| HN Mirror

thanks!!!! appreciate that a lot. i’ve mainly tested it on MNIST for now, the CUDA backend trains one epoch in ~0.4ms (batch size 1000, RTX 3060, as i mentioned in the post). It was primarily a deep dive into CUDA/C++, manual memory management, and building a dual backend architecture with a custom matrix lib (GPU-side completely from scratch). this was actually my 4th serious attempt at building a GPU-based MLP from scratch. I failed multiple times, sometimes due to a single line of code. in earlier attempts, i had this optimization idea: store both the weights and their transposes in GPU memory, so i wouldn’t have to compute the transpose each epoch. Seemed clever, until training started failing badly.

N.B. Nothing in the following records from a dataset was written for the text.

Calculated properties

Q: What does MS1 give for Mo6NbTa2 (P-31m)?
A: The DOS within ~0.2 eV of EF is 0.471 states/eV per atom.

Task: estimate the DFT-r2SCAN result for Cs2KPdCl5F (Cm) (remark: doubtful: the average over energy may be far from the value at the Fermi level itself, and can even change the other way).
Answer: DOS within ~0.2 eV of EF 0.512 states/eV per atom

Q: What does DFT-PBEsol give for Mo3GeSi2 (P4/mmm) (on the lattice of Ru3GeSi2)?
A: The DOS within ~0.2 eV of EF is 0.935 states/eV per atom, the unscreened plasma energy averaged over polarisation directions is 7.482 eV, the Drude plasma frequency for light polarized in the basal plane is 7.713 eV, the free-carrier plasma energy in the c direction is 6.998 eV, the ρ0λ averaged over transport directions is 4.877 10⁻¹⁶ Ω m² and the ab-plane ρ × λ is 4.509 10⁻¹⁶ Ω m².

Task: estimate the optB88-vdW result for IrCu3 (Pmm2).
Answer: DOS within ~0.2 eV of EF 0.685 states/eV per atom

Q: What does TM give for AgRu2W (Cmcm) (on the lattice of WRu2Ir)?
A: The DOS within ~0.2 eV of EF is 0.900 states/eV per atom.

Q: What does DFT-PBEsol give for tantalum metal (Im-3m) (+6.75% shear strain between [110] and [001])?
A: The DOS within ~0.2 eV of EF is 1.382 states/eV per atom, the Fermi-surface average of vF is 5.822 10⁵ m/s, the unscreened plasma energy averaged over polarisation directions is 9.096 eV, the ρ0λ averaged over transport directions is 4.051 10⁻¹⁶ Ω m², the strain energy per atom is 20.44 meV atom⁻¹ and the shear stress τ is 5.023 GPa.
In experiments on unstrained Ta (Im-3m), the plasma energy is 6.2 eV.

Task: estimate the DFT-r2SCAN result for Ca2Ni (I4/mcm).
Answer: DOS within ~0.2 eV of EF 0.613 states/eV per atom, unscreened plasma energy averaged over polarisation directions 3.263 eV, Drude plasma frequency for light polarized in the basal plane 3.055 eV, free-carrier plasma energy in the c direction 3.643 eV, ρ0λ averaged over transport directions 19.56 10⁻¹⁶ Ω m² and ab-plane ρ × λ 22.02 10⁻¹⁶ Ω m²

Q: What does rVV10 give for Sr2Mg2PdPtSi4 (C222) (+2.25% biaxial strain in the (100) plane)?
A: The DOS within ~0.2 eV of EF is 0.339 states/eV per atom, the strain energy per atom is 9.102 meV atom⁻¹ and the average in-plane stress (σxx + σyy)/2 (tensile > 0) is 3.216 GPa.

Turned out I was only updating the original weights matrix after backprop, but the transposed one was still holding stale values from earlier. this broke training completely, and I spent weeks trying to debug it, couldn’t figure it out until this current version.

honestly, the biggest gotchas were-

-memory coherence issues like above (esp. when trying to cache 'smartly')

-launching kernels in the right order while keeping data in sync

-maintainingg modularity without sacrificing too much performance

i avoided fused kernels/shared memory in this version to keep things clean and reusable, but now that the core works, I plan to start optimizing that layer too.